During its announcement on Friday, Binance said Canada is a "small market" and wants to "someday return to the market when Canadian users once again have the freedom to access a broader suite of digital assets."

Binance is one of many taking the exit route.

According to the Paxos website, the company plans to leave Canada and cancel all Canadian accounts.

DYdX has also started shutting down operations in Canada this month by switching all active users to close-only mode, according to the company's blog.

Has Binance's Crypto Dominance Dropped?

As a result of a regulatory crackdown on the cryptocurrency world by US regulators and adjustments to Binance's trading-fee structure, the company looks to have lost market share.

The largest digital trading platform in the world today controls around 50% of the spot market share, the lowest since April 2022, according to data from Kaiko.

Since March, when the platform, which has no central office and provides services worldwide, stopped offering commission-free trades on several currency pairings, it has seen a decline in market share.

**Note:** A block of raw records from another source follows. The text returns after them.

O 0.47 -1.57 16.357
Sn -7.739 -4.469 17.364
Sn -0.001 -4.469 17.364
Sn 7.739 -4.469 17.364
W -0.429 -11.914 17.52
W -4.949 -7.818 17.514
W 2.791 -7.819 17.516
W -10.103 -7.077 17.521
W -2.365 -7.079 17.514
W 5.375 -7.078 17.516
W -4.297 -5.211 17.514
W 3.442 -5.21 17.516
W -1.077 -1.117 17.52
O -2.123 -11.53 18.586
O -4.437 -9.477 18.577
O 3.303 -9.477 18.578
O -8.924 -5.801 18.587
O -1.184 -5.807 18.577
O 6.555 -5.805 18.578
O -5.989 -4.825 18.577
O 1.749 -4.825 18.578
O -0.562 -2.776 18.587

In in place of one Sn atom (InO132Sn29W48, charge -1), loosely relaxed in r2SCAN:
210
Lattice="11.6026 6.6988 0 0 13.3976 0 0 0 18.6323" pbc="T T T"
O 0.599 2.724 0.042
O 1.209 5.856 0.04
O 4.446 9.474 0.045
O 2.113 11.509 0.046
O 9.792 11.519 0.043
O 5.043 12.513 0.045
O 5.987 4.828 0.053
O 8.92 5.798 0.052
O 8.295 16.171 0.052
W 1.072 1.111 1.1
W 4.296 5.217 1.112
W 2.369 7.072 1.098
W 10.103 7.066 1.111
W 4.941 7.817 1.112
W 0.429 11.905 1.112
W 8.162 11.907 1.104
W 6.224 13.77 1.117
W 8.803 14.513 1.113
Sn 7.733 4.465 1.279
Sn 3.868 11.165 1.27
In 0.005 4.467 1.538
O 2.271 2.292 2.316
O 4.729 3.585 2.316
O 2.76 5.527 2.292
O 5.464 6.327 2.282
O 0.746 7.521 2.313
O 8.475 7.506 2.318
O 11.139 8.241 2.292
O 3.409 8.283 2.283
O 6.131 9.001 2.321
O 0.862 10.282 2.319
O 8.584 10.279 2.315
O 6.59 12.211 2.285
O 1.598 13.001 2.285
O 9.299 13.028 2.294
O 4.604 14.207 2.323
O 7.255 14.972 2.279
O 9.998 15.703 2.319
O 10.479 18.896 2.28
W 3.867 2.234 3.167
W 7.735 8.93 3.166
W 11.601 15.63 3.165
Sn 2.2 5.391 4.618
Sn 5.826 5.92 4.645
Sn 3.564 8.788 4.627
Sn 11.301 8.793 4.616
Sn 6.074 12.09 4.621
Sn 1.961 12.616 4.627
Sn 9.7 12.609 4.617
Sn 7.43 15.481 4.642
Sn 9.946 18.79 4.643
O 3.34 3.582 4.651
O 3.865 6.7 4.654
O 6.828 7.802 4.658
O 1.43 8.712 4.653
O 9.165 8.714 4.651
O 7.209 10.28 4.653
O 0 13.396 4.653
O 7.732 13.395 4.653
O 2.961 14.502 4.655
O 10.698 14.499 4.651
O 5.298 15.413 4.656
O 11.079 16.98 4.657
W 3.866 2.233 6.138
W 0 8.931 6.138
W 7.735 8.933 6.138
O 2.267 2.301 6.993
O 4.723 3.585 6.992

Kaiko data shows that after Binance halted a zero-fee campaign, it lost market share in the spot trading of digital assets, which helped Huobi and OKX.

After the popular offer was mostly cancelled on March 22, Binance's share of spot-trading volumes dropped from 73% to 51% on May 6.

The share Huobi holds is up to 10% from 2%, and the share OKX holds is up to 9% from 5%.

According to Kaiko's data, South Korean platforms likewise witnessed a rise in market share, from under 8% to roughly 14%.

Binance's founder, Changpeng Zhao, may face new difficulties due to the upheaval. The regulatory climate for his company is becoming more hostile, especially in the United States.

On Twitter, Zhao has repeatedly assured customers that their money is secure.

However, after last year's crypto market crash and the FTX scandal, confidence in the digital asset industry has been low.

Partially recovering from a $2 trillion crash in 2023, crypto asset volumes and liquidity remain weak as investors avoid the market.

Many formerly interested investors are now avoiding cryptocurrency, at least for now, due to a combination of factors.

Additionally, certain companies are decreasing their participation in the marketplaces for digital assets:

Two of the largest market makers in the world, Jane Street Group and Jump Crypto, are stepping out of trading digital assets in the United States due to the government's increased scrutiny of the sector.

Senior research analyst at Kaiko, Dessislava Ianeva, said that Binance's Bitcoin liquidity had continuously decreased over the past several months and dropped by more than half since February.

Bitcoin dropped below US$27,000 last week as some experts noted that poor liquidity caused price swings.

Binance began offering fee-free trading on many market pairings late last year. According to Kaiko, this contributed to a growth in market share of over 20%.

However, in March of this year, the exchange discontinued the service for thirteen Bitcoin trading pairs - while still allowing it for Bitcoin-TrueUSD.

Meanwhile, authorities in the United States have started coming down hard on specific kinds of behaviour in this field.

So, for now, the troubles at Binance show no signs of abating anytime soon.